1988 Countdown #100: Keith Richards, “Take It So Hard”

The first time I ever saw this video was in my college’s basement TV room, where I watched MTV and not much else (The Simpsons, Twin Peaks, and election results rounded it out, I think). The camera swooped dramatically over a black-and-white lunar landscape as a dirty guitar riff came out of the speakers. Then Keith Richards’ croaking vocals started, one of the least melodic squalls ever to come near the charts. We sat in stunned silence.

“Oh, that’s right,” somebody finally said. “He can’t sing.

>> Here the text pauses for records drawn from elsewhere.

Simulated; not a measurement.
{"formula": "Sc3Zr3In2", "space_group": "Pmmm", "property": "magnetic ground state among collinear orders", "method": {"name": "r²SCAN", "program": "dft", "known_error": "On metals with no moment on V to Ni or in an f shell in our tests, it told rightly whether a magnet has a net moment or is an antiferromagnet in 4 of 7, gave moments to 7 of 18 that have no magnetic order, and made weak magnets' moments several times too large. Its competing phases and elements may have used any of our builds. Put on one zero, their energies agreed within 0.13 meV per atom in nine of ten, but about one magnetic run in fifty ended in another state."}, "notes": ["The moments are spins alone, and a site's is that within a sphere whose radius is about 0.4 of its atom's shortest bond.", "A label such as Sc1 counts that element's sites, in the structure's order.", "r²SCAN can give a metal moments that are too large, or that the real one lacks, and can choose the wrong order."], "caution": "Some of these results are doubtful; see the notes after them.", "values": {"magnetic_order": "antiferromagnetic", "kind_of_order_is_decided_in_this_method": true, "net_moment_μB_per_formula_unit": 0.0, "site_moments_μB": {"Sc1": [0.39, -0.39], "Sc2": [0.34, -0.34], "Zr1": [0.2, -0.2], "Zr2": [0.8, -0.8], "Zr3": [0.19, -0.19], "In": [0.04, -0.04]}, "list_of_orders": [{"order": "the ground state's order (spins opposed in half of the Sc2–Zr1 pairs at 3.15 Å, half of the Sc2–Zr3 pairs at 3.16 Å, none of the Sc1–Sc1 pairs at 4.46 Å, none of the Zr2–Zr2 pairs at 4.46 Å and none at 4.49 Å)", "energy_meV_per_magnetic_atom": -6.5}, {"order": "parallel spins (0.2 μB on Sc and 0.3 to 0.8 μB on Zr)", "energy_meV_per_magnetic_atom": 0}, {"order": "spins opposed in all of the Sc1–Sc1 pairs at 4.46 Å (0.4 μB on only 1/3 of the Sc and no moment on Zr)", "energy_meV_per_magnetic_atom": 74}]}, "structure": {"cell": {"a": 4.492, "b": 4.458, "c": 9.064}, "sites": [["Sc", "1a", 0, 0, 0], ["Sc", "2r", 0, 0.5, 0.2537], ["Zr", "1c", 0, 0, 0.5], ["Zr", "1f", 0.5, 0.5, 0], ["Zr", "1h", 0.5, 0.5, 0.5], ["In", "2s", 0.5, 0, 0.2493]], "relaxed_in": "r²SCAN", "starting_structure": "a calculated one from the Alexandria database"}, "ground_state": {"method": "r²SCAN", "program": "dft", "energy_above_hull_meV_per_atom": 44}, "notes_on_the_results": {"notes": ["By their coarse meshes of k-points, the list's energies can be several meV off.", "Spins are parallel out to 8.98 Å, and opposed in all of the Zr2–Zr2 pairs at 9.06 Å and in none at 9.98 Å. That leaves out the Zr atoms with smaller moments. The spins form alternating (001) layers, 9.1 Å apart.", "This is the lowest state found from 28 collinear starts. The list's distances and energies, per magnetic atom, are from rougher runs with fewer k-points, on the structure relaxed from parallel spins. With the two compared states relaxed and with the full k-points, this state lies 6.8 meV per magnetic atom below parallel spins. The list leaves out further states, from +77 up. The atoms that count as magnetic here are 1/3 of the Zr.", "In its magnetic order, a distortion shifts atoms by up to 0.01 Å, which is averaged out in the structure that is given."]}}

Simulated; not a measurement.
{"formula": "Tm6Mn23", "space_group": "Fm-3m", "property": "Bader charges", "method": {"name": "r²SCAN, with Bader's analysis of the density", "program": "our DFT code", "known_error": "In our tests on ten compounds of lanthanides with 4f in the core, our DFT code's charge on the lanthanide was 0.03 to 0.08 e higher than VASP's, and no other element's differed by more."}, "notes": ["Sites are numbered by element in the order of the structure's list, and are given only where an element's atoms differ by 0.05 e or more.", "A Bader charge is not an oxidation state: in a salt it's usually smaller, and in an alloy it also counts how the atoms share the space.", "Our own script averages the atoms' charges, and gives any maximum of the density on a bond between two like atoms of a non-metal or metalloid to those atoms.", "Electrons between the atoms, as in an electride, count as an atom's unless the density has a maximum there.", "The remaining notes are on the crystal's structure and ground state.", "Tm is calculated as trivalent, with its 4f electrons held in the core, so their moment and levels are left out. Its PAW file is pslibrary's, regenerated with an added f projector that was set by agreement with VASP.", "r²SCAN can give a metal moments that are too large, or that the real one lacks, and can choose the wrong order.", "r²SCAN's large moments on Mn made several metals' volumes over 5% too large in our tests."], "structure": {"cell": {"a": 12.6}, "sites": [["Tm", "24e", 0.2964, 0, 0], ["Mn", "4a", 0, 0, 0], ["Mn", "24d", 0, 0.25, 0.25], ["Mn", "32f", 0.1194, 0.1194, 0.1194], ["Mn", "32f", 0.3229, 0.3229, 0.3229]], "relaxed_in": "r²SCAN", "starting_structure": "a calculated one from the Materials Project"}, "values": {"mean_charges_e": {"Tm": 1.25, "Mn": -0.33}, "charges_of_unlike_sites_e": {"Mn1": -0.53, "Mn2": -0.51, "Mn3": -0.1, "Mn4": -0.38}, "mean_basin_volumes_Å3": {"Tm": 18.9, "Mn": 16.8}, "electrons_outside_the_atoms_per_formula_unit": 0.04}, "ground_state": {"method": "r²SCAN", "program": "our DFT code", "energy_above_hull_meV_per_atom": 0, "magnetic_order_without_4f_moments": "ferrimagnetic"}, "notes_on_the_results": {"notes": ["The density has maxima away from the nuclei, whose 0.04 electrons per formula unit belong to no atom."]}, "run_times": {"this_property": ["Our DFT code, r²SCAN single point with Bader charges (29 atoms, 6×6×6 k-mesh, spin-polarised): 97 s on 16 vCPUs (Intel Xeon)."]}}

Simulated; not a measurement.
{"formula": "TaV3Mo6", "space_group": "P-1", "property": "plasma frequency and Fermi velocity", "method": {"name": "r²SCAN", "program": "The DFT code and BoltzTraP2 26.3.1", "known_error": "In our tests on 28 metals, its plasma frequencies missed the measured ones by 13% in the median and were mostly too high, most of all in the magnets Fe and FeSn, at 1.7 and 2.6 times the measured."}, "notes": ["BoltzTraP2 interpolated the bands from 15878 irreducible k-points. The sums over the Fermi surface are at 300 K, without spin–orbit coupling. The plasma frequency is Drude's, unscreened. All electrons are taken to have one mean free path λ, which isn't calculated. Correlations that make electrons heavier are left out."], "structure": {"cell": {"a": 2.737, "b": 8.755, "c": 12.648, "alpha": 89.62, "beta": 85.76, "gamma": 89.74}, "sites": [["Ta", "2i", 0.1494, 0.1312, 0.0528], ["V", "2i", 0.2533, 0.3756, 0.7477], ["V", "2i", 0.3475, 0.1245, 0.4504], ["V", "2i", 0.445, 0.383, 0.1534], ["Mo", "2i", 0.0445, 0.3783, 0.3499], ["Mo", "2i", 0.0485, 0.8761, 0.3547], ["Mo", "2i", 0.1514, 0.6195, 0.0535], ["Mo", "2i", 0.2565, 0.8702, 0.7445], ["Mo", "2i", 0.346, 0.6276, 0.4503], ["Mo", "2i", 0.4447, 0.8707, 0.1557]], "relaxed_in": "r²SCAN", "starting_structure": "a calculated one from the Alexandria database"}, "values": {"plasma_frequency_eV": 5.76, "rms_fermi_velocity_1e5_m_per_s": 5.71, "resistivity_times_mean_free_path_1e-16_ohm_m2": 9.29, "lowest_plasma_frequency_eV": 5.12, "highest_plasma_frequency_eV": 6.8, "resistivity_times_mean_free_path_along_best_axis_1e-16_ohm_m2": 6.89, "resistivity_times_mean_free_path_along_worst_axis_1e-16_ohm_m2": 11.3}, "ground_state": {"method": "r²SCAN", "program": "dft", "energy_above_hull_meV_per_atom": 58, "magnetic_order": "none"}, "notes_on_the_results": {"notes": ["The plasma frequency is 6.80 eV at 3° from a, 5.22 at 11° from b and 5.12 at 11° from the normal to the ab plane, with a root mean square of 5.76. On their own k-mesh, these sums have 0.59 states per eV and atom at the Fermi level.", "The resistivity times λ is 6.89 × 10⁻¹⁶ Ω m² at 2° from a, 11.2 at 18° from [1−1−1] and 11.3 at 5° from [01−1], with a harmonic mean of 9.29."]}, "run_times": {"this_property": ["r²SCAN single point with band energies, 47 runs (20 atoms, 168 k-points): from 48 s (bands at 127 k-points) to 3.6 min (bands at 686 k-points) on 16 vCPUs (Intel Xeon), summing to 84 min.", "BoltzTraP2, band interpolation and Boltzmann transport, 4 runs (20 atoms): from 5 s (16 bands, 127 irreducible k-points) to 35 s (17 bands, 2,665 irreducible k-points) on 4 vCPUs (AMD EPYC), summing to 56 s.", "BoltzTraP2, band interpolation and Boltzmann transport, 2 runs (20 atoms, 17 bands): 2.1 min (7,547 irreducible k-points) and 10 min (15,878 irreducible k-points) on 32 vCPUs.", "Together these used 29 vCPU-hours."]}}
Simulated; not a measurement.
{"formula": "La6PtSn2", "space_group": "P-62m", "property": "Bader charges", "method": {"name": "r²SCAN, with Bader's analysis of the density", "program": "our DFT code", "known_error": "In our tests on over 100 crystals, our DFT code's and VASP's mean charges of an element differed by 0.01 e in the median, and by about 0.3 e at most, in perchlorates, where our DFT code's match a calculation with all the electrons."}, "notes": ["Sites are numbered by element in the order of the structure's list, and are given only where an element's atoms differ by 0.05 e or more.", "A Bader charge is not an oxidation state: in a salt it's usually smaller, and in an alloy it also counts how the atoms share the space.", "Our own script averages the atoms' charges, and gives any maximum of the density on a bond between two like atoms of a non-metal or metalloid to those atoms.", "Electrons between the atoms, as in an electride, count as an atom's unless the density has a maximum there.", "The values leave out spin–orbit coupling.", "The remaining notes are on the crystal's structure and ground state.", "r²SCAN can give a metal moments that are too large, or that the real one lacks, and can choose the wrong order."], "caution": "The crystal's structure or ground state is in some doubt; see the notes after the results.", "values": {"mean_charges_e": {"La": 1.02, "Pt": -2.31, "Sn": -1.89}, "charges_of_unlike_sites_e": {"La1": 1.08, "La2": 0.96}, "mean_basin_volumes_Å3": {"La": 28.4, "Pt": 35.7, "Sn": 42.2}}, "structure": {"cell": {"a": 8.725, "c": 4.403}, "sites": [["La", "3f", 0.4105, 0, 0], ["La", "3g", 0.7588, 0, 0.5], ["Pt", "1a", 0, 0, 0], ["Sn", "2d", "1/3", "2/3", 0.5]], "relaxed_in": "r²SCAN", "starting_structure": "a calculated one from the Alexandria database"}, "ground_state": {"method": "r²SCAN", "program": "our DFT code", "energy_above_hull_meV_per_atom": 32, "magnetic_order": "antiferromagnetic", "kind_of_order_is_decided_in_this_method": false}, "notes_on_the_results": {"notes": ["The remaining notes are on the crystal's structure and ground state.", "The magnetic order is undecided, since the lowest states are too close to rank with confidence.", "In its magnetic order, a distortion shifts atoms by up to 0.02 Å, which is averaged out in the structure that is given."]}, "run_times": {"this_property": ["Our DFT code, r²SCAN single point with Bader charges (18 atoms, 198 k-points, spin-polarised): 17 min on 16 vCPUs (AMD EPYC)."]}}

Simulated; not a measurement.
{"formula": "KLiMg2Br6", "space_group": "C2/c", "property": "Bader charges", "method": {"name": "r²SCAN+rVV10, with Bader's analysis of the density", "program": "our DFT code", "known_error": "In our tests on over 100 crystals, our DFT code's and VASP's mean charges of an element differed by 0.01 e in the median, and by about 0.3 e at most, in perchlorates, where our DFT code's match a calculation with all the electrons."}, "notes": ["A Bader charge is not an oxidation state: in a salt it's usually smaller, and in an alloy it also counts how the atoms share the space.", "Our own script averages the atoms' charges, and gives any maximum of the density on a bond between two like atoms of a non-metal or metalloid to those atoms.", "The remaining notes are on the crystal's structure and ground state.", "The gap of a halide in r²SCAN+rVV10 is typically 25 to 35% too narrow, by our tests."], "structure": {"cell": {"a": 14.064, "b": 12.503, "c": 7.814, "beta": 111.47}, "sites": [["K", "4e", 0, 0.148, 0.25], ["Li", "4e", 0, 0.8122, 0.25], ["Mg", "8f", 0.1894, 0.4299, 0.2033], ["Br", "8f", 0.127, 0.2603, 0.0402], ["Br", "8f", 0.1207, 0.0622, 0.6628], ["Br", "8f", 0.1285, 0.4182, 0.4742]], "relaxed_in": "r²SCAN+rVV10", "starting_structure": "a calculated one from the Alexandria database"}, "values": {"mean_charges_e": {"K": 0.85, "Li": 0.9, "Mg": 1.7, "Br": -0.86}, "mean_basin_volumes_Å3": {"K": 21.5, "Li": 4.0, "Mg": 6.6, "Br": 45.5}}, "ground_state": {"method": "r²SCAN+rVV10", "program": "our DFT code", "energy_above_hull_meV_per_atom": 94, "magnetic_order": "none"}, "notes_on_the_results": {"notes": ["The basins leave out 2% of the cell, where the density is under 0.001 electrons per bohr³."]}, "run_times": {"this_property": ["Our DFT code, r²SCAN+rVV10 single point with Bader charges (20 atoms, 75 k-points): 19 s on 16 vCPUs (Intel Xeon)."]}}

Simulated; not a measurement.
{"formula": "HoWO4Cl", "space_group": "C2/m", "property": "band gap under pressure", "method": {"name": "r²SCAN, from cells of slightly less and more volume with the shape and atoms relaxed, at 0 K", "program": "our DFT code", "known_error": "In our tests of r²SCAN on nine mostly stiff crystals without moments, the gap's dE/d ln V was on average 1.0 eV from the measured one and its dE/dP 7 meV per GPa, though a soft crystal's error per GPa can be many times that; none of those tests used our PAW files with 4f in the core."}, "notes": ["With 4f held in the core, the band edges are those of the other electrons, and the real crystal may have a 4f level between them.", "The slopes leave out spin–orbit coupling, which can change them.", "The remaining notes are on the crystal's structure and ground state.", "Ho is calculated as trivalent, with its 4f electrons held in the core, so their moment and levels are left out. Its PAW file is pslibrary's, regenerated with an added f projector that was set by agreement with VASP.", "The gap in r²SCAN is usually too narrow, but the 4f levels that are left out, above all Pr's and Tb's, can really lie inside a wide gap, and make the real one narrower still.", "The ground state's values with spin–orbit coupling are our DFT code's without it, plus the changes that VASP finds in r²SCAN, since our DFT code can't add it with our PAW files that hold 4f electrons in the core."], "caution": "Some of these results are doubtful; see the notes after them.", "values": {"gap_slope_with_pressure_meV_per_GPa": null, "gap_slope_with_log_volume_eV": null, "least_direct_gap_slope_with_log_volume_eV": -0.95, "hydrostatic_bulk_modulus_GPa": 79.7}, "structure": {"cell": {"a": 10.225, "b": 7.21, "c": 6.825, "beta": 107.63}, "sites": [["Ho", "4i", 0.2231, 0, 0.1132], ["W", "4i", 0.3631, 0, 0.7329], ["O", "4i", 0.297, 0, 0.4638], ["O", "4i", 0.4556, 0, 0.1937], ["O", "8j", 0.201, 0.3087, 0.1556], ["Cl", "4i", 0.0095, 0, 0.7648]], "relaxed_in": "r²SCAN", "starting_structure": "a calculated one from the Materials Project"}, "ground_state": {"method": "r²SCAN", "program": "our DFT code", "energy_above_hull_meV_per_atom": 0, "band_gap_eV": 3.59, "band_gap_with_spin_orbit_eV": 3.55, "magnetic_order_without_4f_moments": "none"}, "notes_on_the_results": {"notes": ["With 2% less and more volume (steps of 0.02 in ln V), and the shape and atoms relaxed, the pressure changes by +1.66 and −1.53 GPa, which is a bulk modulus of 79.7 GPa. Each 1% of volume changes a by 0.20%, b by 0.35% and c by 0.42%, and the angles too.", "The r²SCAN gap changes by +8 meV when squeezed and by 0 meV when stretched. Those make no single slope. The squeezed side alone gives a dE/d ln V of −0.41 eV and the stretched side 0.01, and neither counts as a result.", "The least direct gap changes by +22 meV when squeezed and by −16 meV when stretched, so its dE/d ln V is −0.95 eV and its dE/dP is 12.0 meV per GPa.", "Its elastic constants didn't settle whether the structure is mechanically stable, and these results are for it with its symmetry kept.", "A slope of under 1 eV in the volume is within the method's error, so even its sign is unsure."]}, "run_times": {"this_property": ["Our DFT code, r²SCAN relaxation in a fixed cell, 9 runs (14 atoms, 180 k-points): from 16 s (3 steps) to 30 s (6 steps) on 16 vCPUs (AMD EPYC), summing to 3.3 min.", "Our DFT code, r²SCAN single point with band energies, 3 runs (14 atoms, 48 k-points): from 7 s (bands at 55 k-points) to 8 s (bands at 56 k-points) on 16 vCPUs (AMD EPYC), summing to 23 s.", "Together these used 59 vCPU-minutes."]}}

Between 1968 and 1988, Keith Richards made some of the greatest rock albums in history, including Let It Bleed, Some Girls, and Exile on Main St. Between 1988 and 2008, he fell out of a tree.100keef2.jpg

In 1988, Keith turned 45, and although he was not yet in his full Cryptkeeper glory, the director of this video presents him as some sort of wizened last survivor of rock: the microphone stands are covered with cobwebs, and the clip has fake signs of aging (vertical white lines and other signs of abuse, like somebody stomped on the film stock in the shower). The proceedings are helped by this being a great song (vocals and all), the leadoff single from Keith’s solo debut, Talk Is Cheap. When this video was made, the Rolling Stones’ astonishingly long great run had come to an end (with the underrated 1986 album Dirty Work). Afterwards would come Steel Wheels: from here on in, every Stones studio album was just going to serve as bait for a lucrative worldwide tour. But here, unshackled from Mick, Keith sounds loose and looks like he’s having a blast, curling his lip and (literally) kicking his feet.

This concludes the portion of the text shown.